Title: Sn2 Always inversion?
Post by: glycogrl07 on January 23, 2008, 09:07:38 PM

So I understand clearly the nucleophilic substitution reactions, but I am wondering if anyone is familiar with any sn2 reaction that can be forced into a retention of stereochemistry?  I am speaking of ring substituents, mainly. Is there a possiblity of having a large enough substiuent to cause the ring to change its shape(say a 1c4->4c1)to keep Nu- in the same stereochemistry as the leaving group?  I am thinking maybe a nucleophile that would be so stable as axial, the ring would not want to have it equitorial, as an Sn2 product would give.

             
     R2-LG  + NU-   --->  R2-Nu  + LG

Title: Re: Sn2 Always inversion?
Post by: agrobert on January 23, 2008, 09:22:54 PM

This is a unique topic.  I'm not sure how you want to approach this problem.  Your nucleophile would have to be bulky enough or sterically hindered to cause the ring to flip back to a more energetically desired conformation after inversion.  (I haven't seen this before)  This being said it is unlikely that your nucleophile would attack in an S_N2 if it were so big.  Devise a specific reaction and you will get more theoretical analysis.  For example, substitution of a halogen at C-1 of chair cyclohexane would be dependent on the C-4 substituent. ???
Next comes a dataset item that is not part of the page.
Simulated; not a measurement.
{"formula": "Sr4Au9Al13", "space_group": "P-6m2", "property": "electric field gradients and quadrupole couplings", "method": {"name": "r²SCAN", "program": "dft", "known_error": "In our tests on 74 crystals, 83 quadrupole couplings of various elements lay typically 10% from the measured ones, and within 25% four times in five, though small ones can be far off."}, "notes": ["The gradients are for atoms at rest. Vzz is the tensor's principal value of largest size. A coupling is the size of eQVzz/h, for the isotope's tabulated quadrupole moment Q (Stone, IAEA, INDC(NDS)-0833, 2021). A site's number counts its element's sites in the structure's order. The gradients are calculated with harder PAW data than usual, which can change the gradients at elements other than Au by about a tenth.", "Spin–orbit coupling is left out, which can move the gradients at and beside Au. In our tests it moved some heavy elements' by next to nothing, and Bi's in Bi₂Se₃ by over half."], "caution": "Some of these results are doubtful; see the notes after them.", "structure": {"cell": {"a": 11.806, "c": 4.284}, "sites": [["Sr", "1a", 0, 0, 0], ["Sr", "3k", 0.4623, 0.5377, 0.5], ["Au", "3j", 0.2081, 0.7919, 0], ["Au", "3j", 0.5818, 0.4182, 0], ["Au", "3k", 0.874, 0.126, 0.5], ["Al", "1c", "1/3", "2/3", 0], ["Al", "3k", 0.134, 0.866, 0.5], ["Al", "3k", 0.7479, 0.2521, 0.5], ["Al", "6l", 0.3223, 0.0438, 0]], "relaxed_in": "r²SCAN", "starting_structure": "a guess, made by putting other elements into another crystal's structure, and relaxing or resizing it with learned potentials"}, "values": {"sites": {"Sr1": {"Vzz_1e21_V_per_m2": -5.42, "asymmetry": 0.0, "isotope": "87Sr", "quadrupole_coupling_size_MHz": 39.9, "highest_NQR_line_MHz": 6.66}, "Sr2": {"Vzz_1e21_V_per_m2": -3.01, "asymmetry": 0.61, "isotope": "87Sr", "quadrupole_coupling_size_MHz": 22.2, "highest_NQR_line_MHz": 3.58}, "Al1": {"Vzz_1e21_V_per_m2": 5.07, "asymmetry": 0.0, "isotope": "27Al", "quadrupole_coupling_size_MHz": 18.0, "highest_NQR_line_MHz": 5.4}, "Al2": {"Vzz_1e21_V_per_m2": -0.73, "asymmetry": 0.86, "isotope": "27Al", "quadrupole_coupling_size_MHz": 2.58, "highest_NQR_line_MHz": 0.698}, "Al3": {"Vzz_1e21_V_per_m2": -0.72, "asymmetry": 0.49, "isotope": "27Al", "quadrupole_coupling_size_MHz": 2.54, "highest_NQR_line_MHz": 0.731}, "Al4": {"Vzz_1e21_V_per_m2": -1.4, "asymmetry": 0.29, "isotope": "27Al", "quadrupole_coupling_size_MHz": 4.97, "highest_NQR_line_MHz": 1.47}}}, "ground_state": {"method": "r²SCAN", "program": "dft", "energy_above_hull_meV_per_atom": 0, "magnetic_order": "none"}, "notes_on_the_results": {"notes": ["At Au1, a coarser mesh of k-points changes the gradient by 16%.", "At Au2, a coarser mesh of k-points changes the gradient by 16%.", "At Au3, a coarser mesh of k-points changes the gradient by 6%.", "By Löwdin's projections, Au1's d orbitals hold 9.54 electrons, and dxy + dx²−y² − (dxz + dyz)/2 − dz² is +0.02, with z along the axis of Vzz; Au2's d orbitals hold 9.58 electrons, and dxy + dx²−y² − (dxz + dyz)/2 − dz² is −0.05, with z along the axis of Vzz; Au3's d orbitals hold 9.52 electrons, and dxy + dx²−y² − (dxz + dyz)/2 − dz² is +0.02, with z along the axis of Vzz. These counts move charge from anions to cations, so they compare only between sites with like neighbours, and to about 0.03 electron. A positive imbalance makes Vzz more positive, but uneven p orbitals, which aren't counted, often outweigh it.", "At Sr1, Sr2, Al1, Al2, Al3 and Al4, a coarser mesh of k-points may change the gradient by up to a quarter, or by 0.04 × 10²¹ V/m² where it is small.", "Where the asymmetry is near 1, Vzz's sign and axis say little."]}, "run_times": {"this_property": ["r²SCAN single point with electric field gradients, 2 runs (26 atoms, 800 eV cutoff): 44 s (160 k-points) and 79 s (300 k-points) on 16 vCPUs (AMD EPYC).", "r²SCAN single point (26 atoms, 300 k-points): 91 s on 16 vCPUs (Intel Xeon).", "Together these used 57 vCPU-minutes."]}}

Title: Re: Sn2 Always inversion?
Post by: sjb on January 25, 2008, 03:28:09 AM

I think S_N2 always goes by inversion, by consideration of the mechanism. However, if you have excess of a large incoming group is it possible you could get a second attack at that centre (a bit like an S_Ni reaction http://en.wikipedia.org/w/index.php?title=SNi&oldid=169573366 (http://en.wikipedia.org/w/index.php?title=SNi&oldid=169573366)), simply to get the more stable diasteromer?
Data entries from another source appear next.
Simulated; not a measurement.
{"formula": "Li3AlH6", "space_group": "R-3", "property": "band gap under pressure", "method": {"name": "r²SCAN, from cells of slightly less and more volume with the shape and atoms relaxed, at 0 K", "program": "dft", "known_error": "In our tests of r²SCAN on nine mostly stiff crystals without moments, the gap's dE/d ln V was on average 1.0 eV from the measured one and its dE/dP 7 meV per GPa, though a soft crystal's error per GPa can be many times that."}, "notes": ["The remaining notes are on the crystal's structure and ground state.", "The gap in r²SCAN is typically 20 to 30% too narrow, by our tests."], "caution": "Some of these results are doubtful; see the notes after them.", "structure": {"cell": {"a": 7.984, "c": 9.411}, "sites": [["Li", "18f", 0.0431, 0.2685, 0.2078], ["Al", "3a", 0, 0, 0], ["Al", "3b", 0, 0, 0.5], ["H", "18f", 0.0227, 0.1828, 0.8883], ["H", "18f", 0.027, 0.195, 0.4003]], "relaxed_in": "r²SCAN", "starting_structure": "a measured one, of the deuterated compound, from the Crystallography Open Database"}, "values": {"gap_slope_with_pressure_meV_per_GPa": 13.0, "gap_slope_with_log_volume_eV": -0.48, "least_direct_gap_slope_with_log_volume_eV": -0.89, "hydrostatic_bulk_modulus_GPa": 36.8}, "measured": ["Measured: bulk modulus 32 GPa (powder, synchrotron X-ray diffraction in a diamond anvil cell)."], "ground_state": {"method": "r²SCAN", "program": "dft", "energy_above_hull_meV_per_atom": 0, "band_gap_eV": 4.22, "magnetic_order": "none"}, "notes_on_the_results": {"notes": ["With 2% less and more volume (steps of 0.02 in ln V), and the shape and atoms relaxed, the pressure changes by +0.76 and −0.71 GPa, which is a bulk modulus of 36.8 GPa. Each 1% of volume changes a by 0.32% and c by 0.36%.", "The r²SCAN gap changes by +8 meV when squeezed and by −11 meV when stretched, so dE/d ln V is −0.48 eV and dE/dP is 13.0 meV per GPa.", "The least direct gap changes by +17 meV when squeezed and by −18 meV when stretched, so its dE/d ln V is −0.89 eV and its dE/dP is 24.0 meV per GPa.", "A slope of under 1 eV in the volume is within the method's error, so even its sign is unsure."]}, "run_times": {"this_property": ["r²SCAN relaxation in a fixed cell, 5 runs (20 atoms, 250 k-points): from 6 s (1 step) to 9 s (3 steps) on 16 vCPUs (AMD EPYC), summing to 39 s.", "r²SCAN single point with band energies, 3 runs (20 atoms, 54 k-points): from 9 s (bands at 39 k-points) to 9 s (bands at 38 k-points) on 4 vCPUs (AMD EPYC), summing to 27 s.", "Together these used 12 vCPU-minutes."]}}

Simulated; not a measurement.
{"formula": "ZrMn4As2", "space_group": "P4_2/mnm", "property": "altermagnetism and spin splitting", "method": {"name": "r²SCAN", "program": "The DFT code and BoltzTraP2 26.3.1", "known_error": "Its classing of a given order agreed with a second analysis for all 137 antiferromagnets in our tests, and r²SCAN overstated the largest splitting by 40% in the one metal that we set against photoemission (Yang et al., arXiv:2405.12575)."}, "notes": ["The remaining notes are on the crystal's structure and ground state.", "r²SCAN can give a metal moments that are too large, or that the real one lacks, and can choose the wrong order.", "r²SCAN's large moments on Mn made several metals' volumes over 5% too large in our tests."], "structure": {"cell": {"a": 7.303, "c": 3.941}, "sites": [["Zr", "2a", 0, 0, 0], ["Mn", "8i", 0.1499, 0.5953, 0], ["As", "4f", 0.2955, 0.2955, 0]], "relaxed_in": "r²SCAN", "starting_structure": "a guess, made by putting other elements into another crystal's structure, and relaxing or resizing it with learned potentials"}, "values": {"is_altermagnet": true, "largest_spin_moment_within_a_sphere_μB": 3.04, "wave_type": "d", "mean_splitting_in_the_top_1_eV_of_filled_states_eV": 0.078, "mean_splitting_in_the_bottom_1_eV_of_empty_states_eV": 0.075, "largest_splitting_in_those_filled_states_eV": 0.489, "largest_spin_polarisation_of_a_current_percent": 6, "is_clearly_below_other_sorts_of_order": null, "best_other_order_less_best_altermagnet_meV_per_magnetic_atom": 43}, "ground_state": {"method": "r²SCAN", "program": "dft", "energy_above_hull_meV_per_atom": 88, "magnetic_order": "antiferromagnetic"}, "notes_on_the_results": {"notes": ["In the calculated order, spins are parallel out to 2.63 Å, and opposed in all of the Mn–Mn pairs at 2.69 Å. The real crystal's pattern can be another.", "It is an altermagnet, of d-wave type. No translation or inversion takes one spin's atoms to the other's, but a fourfold screw rotation does. So the two spins' bands are split, with a sign that changes across two surfaces through Γ. Of the orders that were searched, the best that isn't an altermagnet lies 74 meV per Mn higher. That compares the best order of each sort on the structure and k-points of the search's rougher runs, and so leaves out what each gains by relaxing. An order that alternates from cell to cell is no altermagnet. For each of the 5 distinct ways to double the cell, the one that is most like this order was also run, with no atom moved from this order's own relaxed structure. The lowest of those, which alternates across the (100) planes, lies 43 meV per Mn higher. The energy that is given for the best other order counts the lowest of the doubled cells too.", "The splittings leave out spin–orbit coupling, and are between each band and the same band of the other spin at its k-point. A mean splitting is over a mesh of 1,009 k-points that is skewed to keep off the planes where symmetry allows no splitting. The largest splitting found in the top 1 eV of the filled states is 0.49 eV, between −1.46 and −0.97 eV from the Fermi level, at a point near k = (0.29, 0.29, 0.4). Bands are paired in order of energy, which understates a splitting where they cross. By BoltzTraP2, at 300 K and with one relaxation time for both spins, a current is polarised by up to 6%, one way along [1 1 0] and the other way along [1 −1 0]. Here k is in the reciprocal axes of the conventional cell."]}, "run_times": {"this_property": ["r²SCAN single point with band energies (14 atoms, 400 k-points, bands at 504 k-points, spin-polarised): 58 s on 16 vCPUs (Intel Xeon).", "BoltzTraP2, band interpolation and Boltzmann transport for one spin (14 atoms, 9 bands, 176 irreducible k-points): 2 s on 16 vCPUs (AMD EPYC).", "r²SCAN single point, 6 runs (spin-polarised): from 11 s (14 atoms, 192 k-points) to 90 s (28 atoms, 96 k-points) on 16 vCPUs (Intel Xeon), summing to 4.1 min.", "Together these used 82 vCPU-minutes."]}}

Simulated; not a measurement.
{"formula": "Li4MnSi2S7", "space_group": "Cc", "property": "magnetic ground state among collinear orders", "method": {"name": "r²SCAN", "program": "dft", "known_error": "On insulators without a U in our tests, it told rightly whether a magnet has a net moment or is an antiferromagnet in 124 of 135, missed measured ordered moments by 0.4 μB on average, and gave an order to 9 of 22 that really have none. Its competing phases and elements may have used any of our builds. Put on one zero, their energies agreed within 0.13 meV per atom in nine of ten, but about one magnetic run in fifty ended in another state."}, "notes": ["The moments are spins alone, and a site's is that within a sphere whose radius is about 0.4 of its atom's shortest bond."], "caution": "Some of these results are doubtful; see the notes after them.", "structure": {"cell": {"a": 16.667, "b": 6.625, "c": 10.089, "beta": 94.86}, "sites": [["Li", "4a", 0, 0.1421, 0], ["Li", "4a", 0.0665, 0.3259, 0.3437], ["Li", "4a", 0.207, 0.3158, 0.0629], ["Li", "4a", 0.2767, 0.1679, 0.4267], ["Mn", "4a", 0.4263, 0.1784, 0.1496], ["Si", "4a", 0.1373, 0.1687, 0.7236], ["Si", "4a", 0.3485, 0.3243, 0.7869], ["S", "4a", 0.0459, 0.1962, 0.5627], ["S", "4a", 0.1016, 0.3269, 0.8881], ["S", "4a", 0.1701, 0.1334, 0.2542], ["S", "4a", 0.2411, 0.3267, 0.6436], ["S", "4a", 0.3224, 0.1765, 0.9637], ["S", "4a", 0.3808, 0.3725, 0.3326], ["S", "4a", 0.4425, 0.1813, 0.6934]], "relaxed_in": "r²SCAN", "starting_structure": "a guess, made by putting other elements into another crystal's structure, and relaxing or resizing it with learned potentials"}, "values": {"magnetic_order": "antiferromagnetic", "kind_of_order_is_decided_in_this_method": true, "net_moment_μB_per_formula_unit": 0.0, "site_moments_μB": {"Mn": [4.21, -4.21]}, "list_of_orders": [{"order": "the ground state's order (spins opposed in none of the Mn–Mn pairs at 5.57 Å, all at 6.60 Å and half at 8.97 Å)", "energy_meV_per_magnetic_atom": -3.2}, {"order": "spins opposed in all of the Mn–Mn pairs at 5.57 Å, none at 6.60 Å and half at 8.97 Å", "energy_meV_per_magnetic_atom": -2.3}, {"order": "spins opposed in all of the Mn–Mn pairs at 5.57 Å, all at 6.60 Å and all at 8.97 Å", "energy_meV_per_magnetic_atom": -1.8}, {"order": "spins opposed in all of the Mn–Mn pairs at 5.57 Å, all at 6.60 Å and none at 8.97 Å", "energy_meV_per_magnetic_atom": -1.8}, {"order": "parallel spins", "energy_meV_per_magnetic_atom": 0}]}, "ground_state": {"method": "r²SCAN", "program": "dft", "energy_above_hull_meV_per_atom": 0}, "notes_on_the_results": {"notes": ["By their coarse meshes of k-points, the list's energies can be several meV off.", "Spins are parallel out to 5.57 Å, and opposed in all of the Mn–Mn pairs at 6.60 Å and in all at 6.62 Å. The spins form (110) layers 2.2 to 4.0 Å apart, two up and two down.", "This is the lowest state found from eight collinear starts. The list's distances and energies, per Mn, are from rougher runs with fewer k-points, on the structure relaxed from parallel spins. With the full k-points, and relaxed only where that promised a gain, this state lies 3.2 meV per Mn below parallel spins. Relaxing this order promised next to no gain, so its structure is the one to which the parallel start relaxed. The list leaves out further states, from −1.2 up.", "Without a U, the gap in r²SCAN of a compound with moments on an open d shell can be several times too narrow."]}}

Mad thoughts early in the morning, may need another cup of tea to wake up.

Title: Re: Sn2 Always inversion?
Post by: Shaun on February 08, 2008, 02:06:50 PM

If you just want to have the nucleophile in the same configuration as the leaving group, you might be able to do this via an Sn1 mechanism but not an Sn2.
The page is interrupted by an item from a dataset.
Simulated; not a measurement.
{"formula": "Be2Ge2AsP3", "space_group": "C2", "property": "orbital make-up of the electronic states", "method": {"name": "r²SCAN, with Löwdin's projections of the states", "program": "our DFT code", "known_error": "In our tests on 61 crystals, our DFT code and VASP agreed within 0.05 eV on a centre and 1 point on a share nine times in ten, but another choice of orbitals often changes a share by 10 to 60% of itself, and typically moves a centre by 0.1 eV, or by 0.3 for an early metal's d and 0.7 for a metal's p."}, "notes": ["Our DFT code projects the states on free atoms' orbitals, made orthogonal by Löwdin's method, and our own script averages over energy, so counts and shares are approximate.", "A shell's centre is the mean energy of the middle 80% of its filled states, over all its element's atoms, and its marks are the means around their 10% and 90% points. Its count includes its share of the bonds, so a formally empty shell has one too.", "Energies are from the valence-band top, and states are counted down to −17 eV. A shell may have gaps between its marks, so its centre is a mean and needn't be a level. Weight in a distant band can pull a mark far out, and the centre too.", "The shares of the highest filled and the lowest empty state are means over any states that are degenerate with them. Those within 0.3 eV can differ, since a flatter band nearby can outweigh that state.", "The rest of the states lies in shells that aren't named, such as most elements' outer s, or in no orbital, as between the atoms."], "values": {"filled_shells": {"Ge 4s": {"electrons_per_atom": 1.3, "centre_eV": -9.57, "lower_mark_eV": -13.2, "upper_mark_eV": -5.5}, "Ge 4p": {"electrons_per_atom": 2.4, "centre_eV": null, "lower_mark_eV": null, "upper_mark_eV": -1.8}, "As 4s": {"electrons_per_atom": 1.4, "centre_eV": -11.06, "lower_mark_eV": -13.1, "upper_mark_eV": -6.2}, "As 4p": {"electrons_per_atom": 3.5, "centre_eV": -3.1, "lower_mark_eV": -6.8, "upper_mark_eV": -1.1}, "P 3p": {"electrons_per_atom": 3.6, "centre_eV": -3.41, "lower_mark_eV": -7.0, "upper_mark_eV": -1.3}}, "shares_within_0.3_eV_of_the_valence_band_top_percent": {"P 3p": 55, "As 4p": 22, "Ge 4p": 9, "the rest": 14}, "shares_within_0.3_eV_of_the_conduction_band_bottom_percent": {"P 3p": 32, "Ge 4s": 24, "As 4p": 11, "Ge 4p": 10, "As 4s": 2, "the rest": 20}, "shares_of_the_highest_filled_state_percent": {"P 3p": 50, "As 4p": 30, "Ge 4p": 7, "the rest": 14}, "shares_of_the_lowest_empty_state_percent": {"P 3p": 37, "Ge 4s": 28, "As 4p": 10, "Ge 4p": 6, "As 4s": 2, "the rest": 17}}, "structure": {"cell": {"a": 11.728, "b": 5.24, "c": 5.245, "beta": 116.52}, "sites": [["Be", "4c", 0.1283, 0, 0.87], ["Ge", "4c", 0.1265, 0.5129, 0.3815], ["As", "2a", 0, 0.2268, 0], ["P", "2b", 0, 0.7833, 0.5], ["P", "4c", 0.25, 0.2571, 0.7737]], "relaxed_in": "r²SCAN", "starting_structure": "a calculated one from the Open Quantum Materials Database"}, "ground_state": {"method": "r²SCAN", "program": "our DFT code", "energy_above_hull_meV_per_atom": 4, "magnetic_order": "none"}, "notes_on_the_results": {"notes": ["Part of Ge 4p lies far down, among the s bands, which pull its lower mark down to −11.2 eV, and can pull its centre too, which comes out at −4.82 eV, so neither is given as a value.", "The remaining notes are on the crystal's structure and ground state.", "At its size, the gap in r²SCAN is typically 20 to 40% too narrow, by our tests, and can be under half the real one."]}, "run_times": {"this_property": ["Our DFT code, r²SCAN single point with density of states (8 atoms, 6×6×6 k-mesh, 12×12×12 k-mesh for the density of states): 35 s on 16 vCPUs (AMD EPYC)."]}}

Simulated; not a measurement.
{"formula": "Ag2IrF6", "space_group": "C2/m", "property": "lattice thermal conductivity", "of": {"temperature_K": 300}, "method": {"name": "harmonic phonons by finite displacements in r²SCAN", "program": "Our DFT code for the forces and phonopy 4.13 for the interpolation, with our own scripts for the force constants and sums", "known_error": "In our tests of r²SCAN, 11 of 136 crystals with a measured structure had an imaginary mode, and in 7 crystals whose lowest mode was at 20i to 73i cm⁻¹, VASP's lay within 9 cm⁻¹ of it."}, "notes": ["Wavevectors q are in the reciprocal axes of the conventional cell. After ≡ comes the shortest equivalent one.", "The values leave out spin–orbit coupling.", "The remaining notes are on the crystal's structure and ground state.", "The ground state's two gaps alone don't show whether spin–orbit coupling has inverted the bands.", "The magnetic orders were compared without spin–orbit coupling, which is strong on Ir, and can change which is lowest.", "r²SCAN can choose the wrong magnetic order, or give one to a crystal that really has none."], "caution": "Some of these results are doubtful; see the notes after them.", "values": {"conductivity_W_per_m_K": null}, "structure": {"cell": {"a": 5.83, "b": 9.37, "c": 4.873, "beta": 94.4}, "sites": [["Ag", "4g", 0, 0.3484, 0], ["Ir", "2c", 0, 0, 0.5], ["F", "4i", 0.2748, 0, 0.3023], ["F", "8j", 0.1413, 0.1484, 0.742]], "relaxed_in": "r²SCAN", "starting_structure": "a calculated one, made by putting other elements into a structure from the Materials Project or the Crystallography Open Database and relaxing it with the learned potential PET-OMat"}, "ground_state": {"method": "r²SCAN", "program": "our DFT code", "energy_above_hull_meV_per_atom": 0, "magnetic_order": "ferromagnetic", "kind_of_order_is_decided_in_this_method": false}, "notes_on_the_results": {"notes": ["No conductivity was calculated, since the Boltzmann equation needs every phonon to be real.", "With so small a gap the electrons are smeared by 0.15 eV, as a metal's are, which can put some of them across it.", "There are imaginary modes at 6 of the 6 wavevectors that were calculated. The lowest calculated mode is 595i cm⁻¹ at the zone-boundary point q = (1, 0, 0) ≡ (0, 1, 0). It has 99% of its kinetic energy on F. F moves furthest. So the crystal, as calculated, would distort at 0 K.", "In a magnet with a gap, an imaginary mode of over half the spectrum's highest frequency may mean that the electrons' calculated state is itself unstable, or nearly so, to another order of charges or orbitals. Its size may then be far off, and it needn't show that the real crystal distorts.", "The remaining notes are on the crystal's structure and ground state.", "The crystal's relaxation began in space group P-31m with 9 atoms in the primitive cell, and didn't keep that symmetry.", "The magnetic order is undecided, since the lowest states are too close to rank with confidence.", "The gap depends on the order: in r²SCAN and on the same k-points, another state, with opposed spins and no net moment, has a gap that is 0.10 eV wider.", "Without a U, the gap in r²SCAN of a compound with moments on an open d shell can be several times too narrow.", "Spin–orbit coupling takes the ground state's largest spin moment from 0.49 to 0.33 μB."]}, "run_times": {"this_property": ["Our DFT code, r²SCAN single point, 74 runs (spin-polarised): from 21 s (9 atoms, 512 k-points) to 2.8 min (18 atoms, 256 k-points) on 16 vCPUs (AMD EPYC), summing to 2.1 h.", "phonopy, phonon spectrum and thermal properties from given force constants (9 atoms): 2 s on 4 vCPUs (AMD EPYC).", "phonopy, phonon density of states from given force constants (9 atoms): 2 s on 4 vCPUs (AMD EPYC).", "Together these used 34 vCPU-hours."]}}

If the carbocation that forms prefers attack from the same side as the departing leaving group, you will get retention.

A true Sn2 reaction cannot give retention.

If you provide the structure of the compound and the product you want I might be able to give more specifics.

Title: Re: Sn2 Always inversion?
Post by: azmanam on February 15, 2008, 09:44:21 AM

Can't you do some sort of double mitsunobu to lead to overall retention of stereochem?

Title: Re: Sn2 Always inversion?
Post by: Transmutation on February 28, 2008, 03:55:54 AM

Two Sn2 processes mean retention.  A classic example of this is found in the synthesis of alpha-carboxylic acids from amino acids.  One diazotizes the amino acid, typically with sodium nitrite in water.  This species is quickly attacked by the carboxylate group of the diazonium derivative, expelling nitrogen and resulting in the formation of a three-membered alpha lactone.  Water is easily a good enough nucleophile to open this highly strained ring by a second Sn2 process, resulting in retention of stereochemistry at the alpha-carbon (say, 20:1 dr for the reaction run in water with a sulfuric acid catalyst).  This is all one pot, of course... and moreover, the intermediates are not isolable.

Title: Re: Sn2 Always inversion?
Post by: nirmal_iitr on March 15, 2008, 09:26:58 AM

neighbouring group participation is retention of the configuration. It undergo via SN2 Mechanism

Title: Re: Sn2 Always inversion?
Post by: glycogrl07 on April 12, 2008, 07:01:22 PM

Yes, I suppose that would work the best for me.